What we’re tracking on 1 August 2018
Could Vodafone be pressured to sell its Egyptian arm? That’s the suggestion from Bloomberg, which speculates that incoming CEO Nick Read will be looking for ways to cope with “a weak share price [and] a fragile dividend” as it faces a potential “shake-up by US activist investor Elliott Management Corp,” which has reportedly built a stake in the world’s second-largest wireless carrier. Among the options Bloomberg suggests could be on the table: “Selling divisions. Vodafone has assets dotted around the world that Elliott could pressure it to sell. … The group’s South African and Egyptian units contribute to synergies.” Read: Vodafone could be ripe for activist investors, one of the most interesting pieces we’ve read on a very slow newsnight.

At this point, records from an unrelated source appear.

Computed values

otavite (CCdO3)
functional: optB88-vdW
volume per atom: 12 A^3/atom
expt.: volume = 11.39 Å³/atom (diffraction)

Simulation summary

HSE06 predicts that Y₂Be₂FeSi₂O₁₀ (P2₁/c) has a theoretical band gap of 4.06 eV.
HSE06 gives ZnSnF4 (Pnna) a theoretical band gap of 3.90 eV.
G0W0 with spin-orbit coupling predicts that cadmium(II) telluride (P6₂22) has a theoretical band gap of 0.95 eV. Experimentally, CdTe (β, F-43m) has a band gap of 1.44 eV (300 K).
G0W0 with spin-orbit coupling gives Bi₃InS₆ (P2₁/m) a theoretical band gap of 1.50 eV.
r2SCAN predicts that Hf2NiAl3 (R-3m) has a theoretical band gap of 0.00 eV.
HSE06 gives ZnGa₃ON₃ (P3m1) a theoretical band gap of 2.73 eV.
r²SCANh predicts that ZrZn8Si7Sb4As12 (P1) has a theoretical band gap of 1.39 eV.
HSE06+D3 predicts that CuInTeS (I212121) has a theoretical band gap of 1.01 eV.
DD-RSH-CAM with spin-orbit coupling gives BaSn3O4 (P-62c) a theoretical band gap of 2.96 eV.
r2SCAN gives TaNb₂C₃ (C2/m) a theoretical band gap of 0.00 eV.
DD-r²SCANH with spin-orbit coupling gives In₆MoO₁₂ (R-3) a theoretical band gap of 4.22 eV.
HSE06 predicts that Y2AuSe (Cmcm) has a theoretical band gap of 0.00 eV.
r²SCAN+rVV10 gives Sc₃HgS (Pnma) a theoretical band gap of 0.00 eV.
r2SCAN gives Cu₃Sn₄ (C2/m) a theoretical band gap of 0.00 eV.
an optimally tuned hybrid with spin-orbit coupling predicts that YSeCl (Pmmn) has a theoretical band gap of 4.02 eV.
HSE06 with spin-orbit coupling predicts that ordered Cd₀.₈₇₅Zn₀.₁₂₅Te (F-43m) has a theoretical band gap of 1.30 eV.
DD-r²SCANH with spin-orbit coupling gives ZnBeO2 (Pna21) a theoretical band gap of 6.23 eV.
DD-RSH-CAM with spin-orbit coupling predicts that BaTeS₃ (Pnma) has a theoretical band gap of 3.10 eV.
HSE06 gives Cs₂SiS₃ (C2/m) a theoretical band gap of 4.06 eV.
HSE06 predicts that RbCO₂N₆ (P-1) has a theoretical band gap of 4.34 eV.
r²SCANh predicts that HfSn₁₅S₃₂ (R-3m) has a theoretical band gap of 1.99 eV.
r2SCAN predicts that Ti15VSi16 (Cm) has a theoretical band gap of 0.00 eV.
r²SCANh gives Bi₂₃AlGe₂O₄₀ (P1) a theoretical band gap of 3.71 eV.
HSE06 gives LiH₅C₃O₄ (P2₁/c) a theoretical band gap of 6.48 eV.
HSE06 predicts that Li₂TlBr₅ (Cm) has a theoretical band gap of 2.54 eV.
HSE06 gives pyrochlore La2Ti2O7 (Fd-3m) a theoretical band gap of 4.43 eV. Experiment gives La2Ti2O7 (monoclinic perovskite, P21) a band gap of 3.8 eV.
HSE06 gives rhombohedral bismuth triselenide a theoretical band gap of 0.69 eV. In experiments on it, the band gap is 0.22 eV (rhombohedral tetradymite, 10 K, luminescence).
DD-RSH-CAM with spin-orbit coupling predicts that ordered Mg₀.₂₅Cd₀.₂₅Zn₀.₅Te (I-4) has a theoretical band gap of 2.51 eV.
r2SCAN gives Sc₄As₂O (I4/mmm) a theoretical band gap of 0.00 eV.
HSE06 predicts that Bi₇Ru₁₆SbO₄₈ (P-31m) has a theoretical band gap of 0.65 eV.
DD-RSH-CAM gives tetragonal silicon(IV) sulfide a theoretical band gap of 5.24 eV.
r2SCAN predicts that BaPd₂PbAs (P4/nmm) has a theoretical band gap of 0.00 eV.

Computed values

Ca3La3Ni4 (Amm2); DFT-r2SCAN; unscreened intraband plasma energy: 2.09 eV; minimum unscreened plasma energy over polarizations: 1.89 eV; energy of the lowest plasmon mode: 10.60 eV; plasmonic FOM (−Re ε/Im ε) at 633 nm: 0.24; αs (opaque sample): 40 %; visible light transmission (VLT) through a 10 nm film: 25 %
Sc6PdAu5 (Cmmm); DFT-r2SCAN; average Bader charge of Sc: 1.65 e; average Bader charge of Pd: -1.44 e; average Bader charge of Au: -1.69 e
Ni2IrPdAl4 (R-3m); DFT-r2SCAN; density of states at the Fermi level with spin-orbit coupling: 0.33 per eV per atom
ScMn2Ni9 (P4/mmm); DFT-r2SCAN; Sc atomic magnetic moment μ(Sc): -0.15 Bohr magnetons; Mn atomic magnetic moment μ(Mn): 3.56 Bohr magnetons
Y2IrCu2 (C2/c); DFT-r2SCAN; mean imaginary part of the interband dielectric function from 800 to 2500 nm: 38
Y2RuGa2 (C2/m); DFT-r2SCAN; average QTAIM atomic volume of Y: 17.0 Å^3; average QTAIM atomic volume of Ru: 24.4 Å^3; average QTAIM atomic volume of Ga: 23.4 Å^3
Zr2PdGa (P4/mmm); DFT-r2SCAN; shortest Zr–Ga distance: 2.93 Å; shortest Zr–Pd distance: 2.93 Å
anatase-type SnO2; DFT-r2SCAN; conduction-band effective mass: 0.25 m0; vs observed: SnO2 (P42/mnm): electron mass 0.3 m_e (density-of-states)
ScHf4N4 (I4/m); DFT-r2SCAN; C16: 5.5 GPa
BaAg2SiTeSe3 (Cm); r2SCAN+rVV10; barycentre of the filled part of the Te 5s band referenced to the valence band edge Ev: -11.64 eV; Te 5p PDOS per atom integrated over occupied states: 4.7; barycentre of the filled part of the Te 5p band referenced to the valence band edge Ev: -3.09 eV; Se 4p PDOS per atom integrated over occupied states: 4.8; barycentre of the filled part of the Se 4p band referenced to the valence band edge Ev: -3.51 eV
La2OS2 (Pnma); DFT-r2SCAN; conduction-band effective mass: 0.78 m0
Na2InPuTe4 (P2/m); r2SCAN+rVV10; bare plasma frequency ωpl: 1.30 eV; √⟨v_F²⟩: 3.94 ×10⁵ m/s; ρ0 × λ: 122 ×10⁻¹⁶ Ω m²; minimum plasma frequency: 0.45 eV; ħω_p (max): 1.76 eV; ρλ product along the best axis: 64.2 ×10⁻¹⁶ Ω m²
DFT results

Formula, Space group, Case, Method, Remark, Result, lab value
Sb2OS2 (antimony oxysulfide), -, "2D sheet, +1.2% uniaxial strain in its plane, at right angles to a shortest lattice vector", PBEsol+D3, -, computed smallest valence-to-conduction band gap at the same k-point 1.794 eV, -
PdCo5, P-6m2, -, SevenNet-l3i5 (machine-learned potential), -, Voigt–Reuss–Hill shear modulus 69.95 GPa; polycrystalline Young's modulus (Hill) 188.8 GPa; C11 306.1 GPa; C12 181.2 GPa; C13 136.2 GPa; C33 362.3 GPa, -
CoSi, Pnma, -, PBE, -, magnetic moment 0.1 μ_B/atom, -
WS2 (tungsten disulfide), -, 2D sheet, PBEsol, -, electron affinity χ 3.8 eV, -
cubic CsPbBr3, Pm-3m, +3% uniaxial strain along [110], PBEsol, -, hole effective mass m_h* harmonically averaged over directions 0.138 m₀; E_strain 1.548 meV atom⁻¹; uniaxial stress σ (positive in tension) 0.437 GPa, "unstrained CsPbBr3 (Pnma): hole mass 0.24 m_e (single crystal, angle-resolved photoelectron spectroscopy)"
TiSiC2, "P63mc, No. 186", -4.5% uniaxial strain along [1-100], PBE, without LO-TO splitting, highest-frequency Γ mode without LO–TO splitting 793 cm^-1, -
Cs2Ag2Br5I, "Fmm2, No. 42", -, PET-OMat-S (machine-learned potential), -, volume 37 Å³ per atom, -
Hg4Se3S, "P-43m, No. 215", -1.2% biaxial strain in the (001) plane, PET-MAD-S 1.6+D3(BJ) (machine-learned potential), -, volume 28 Å³ per atom, -
HgIn2Se4, I-4, -, r2SCAN, -, volume 29 Å³ per atom, volume 28.00 Å³/atom (diffraction)
LiPd4CuAl2, R-3m, -, PET-OMat-S (machine-learned potential), -, C11 205.7 GPa; C12 114.6 GPa; C13 84.66 GPa; C33 236.1 GPa; C44 20.33 GPa, -
Re4Se5S3, "Cm, No. 8", -, rev-vdW-DF2, -, E_f -0.3 eV/atom, -
CuPt-ordered Ga2AsSb, "R3m, No. 160", -, revPBE+D3(BJ), -, E_f -0.1 eV/atom, -
CoB (cobalt monoboride), "Pnma, No. 62", -, PBEsol, -, first-shell B bond distance (max.) 2.127 Å, -
W3MoB8, P3m1, -, rSCAN, -, "near-Fermi-level density of states (DOS, window half-width ≈ 0.4 eV) 0.270 states/eV per atom", -
Be2SbI, "P3m1, No. 156", -, PBE+D3(BJ), -, C33 32.89 GPa; C44 13.64 GPa; Poisson's ratio ν_H in the Hill approximation 0.196, -
Zn2Sc3AlO8, R-3m, -, SevenNet-0 (machine-learned potential), -, Voigt–Reuss–Hill shear modulus 68.14 GPa; polycrystalline Young's modulus (Hill) 177.7 GPa; C11 248.2 GPa; C12 109.8 GPa; C13 95.54 GPa; C33 261.0 GPa, -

Computed values

We ran PBE0 on the neutral V$_\text{O}$ defect (next to 3 Ga and 1 Sc) in ordered ScIn$_{0.5}$Ga$_{0.5}$O$_3$ (P$\bar{3}$m1, #164) (30-atom simulation cell) and found that its calculated widest band gap in the vicinity of the Fermi level is 3.320 eV and its calculated occupied-unoccupied gap is 3.320 eV.
When the neutral V$_\text{As}$ defect in Ca$_2$AsCl (P3m1, #156) (36-atom simulation cell) is calculated with HSE06@PBE, the calculated widest band gap in the vicinity of the Fermi level is 0.691 eV.
When the (010) surface of WP2 (Cmc21) (11.2 Å film) is calculated with DFT-LDA, the electron work function is 5.12 eV.
When the (111) facet of body-centered cubic tungsten (film thickness 7.4 Å) is calculated with revPBE, the calculated band-gap energy is 0.00 eV. In experiments on bulk W (Im-3m), the band gap is 0 eV (a metal, no gap).
We ran HSE03 on the (001) surface of rock-salt ScN (Fm-3m) (6.8 Å film) and found that its ionization potential is 3.94 eV.
We ran r2SCAN meta-GGA on the (010) facet of orthorhombic calcium chloride (Pnnm, #58) (film thickness 13.0 Å) and found that its γ$_{surf}$ is 0.32 J m-2.
We ran DFT-LDA on the (100) facet of Ni$_2$GaAs (Pmn2$_1$, #31) (film thickness 3.5 Å) and found that its electron work function is 4.64 eV.
We ran DFT-LDA on the (11$\bar{2}$0) facet of WC-type molybdenum phosphide (film thickness 4.8 Å) and found that its mean NN distance is 2.388 angstrom, its separation of the film's two opposite outermost atomic planes is 3.647 angstrom and its shortest interatomic distance is 2.328 angstrom.
We ran PBE+D3(BJ) on HfZrNbS$_6$ (Cm, #8) and found that its V/N is 20.3 Å³ per atom.
When a sheet of Ga2TeSe (R3m) (3 layers) is calculated with HSE06@PBE, the calculated band-gap energy is 1.17 eV. Measurements on GaTe0.5Se0.5 (alloy, monoclinic, C2/m) find a band gap of 1.8 eV (nanostructure, photoluminescence).
When wurtzite aluminum nitride (P6$_3$mc, #186) is calculated with HSE06@PBE, the calculated band-gap energy is 5.39 eV. As measured, it has a band gap of 6.1 eV (wurtzite, 0 K).
We ran DFT (PBE) on a (100)-oriented film of WP (tungsten phosphide) (~11 Å thick, outermost P replaced by C) and found that its N(E) within ~0.2 eV of E$_F$ is 0.368 states/eV per atom.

The US Federal Reserve left interest rates on hold yesterday, characterizing the US economy as strong in a statement. The Fed left its target federal funds rate range at 1.75-2%. “Job gains have been strong, on average, in recent months, and the unemployment rate has stayed low. Household spending and business fixed investment have grown strongly,” the statement read. Analysts still expect the Fed to raise rates twice before the end of the year, according to Reuters.
Goldman Sachs lowers expected 2018 returns for EM assets in mid-year update to its 2018 Outlook: In a once in a blue moon mid-year update to its 2018 Outlook, Goldman Sachs has lowered its expected returns on emerging markets assets in 2018, with the bank recommending a “small strategic allocation to emerging markets.” Nonetheless, the bank has raised its aggregate growth forecast by only 0.2%, driven largely by improved outlooks on China and India —and offset by declines in Russia and Brazil. “Monetary policy remains accommodative across the key countries, and the inflation outlook is benign,” it reads. Earnings in EM companies grew 12%, the report notes, in line with expectations. That said: Growth was concentrated in energy, IT, and materials.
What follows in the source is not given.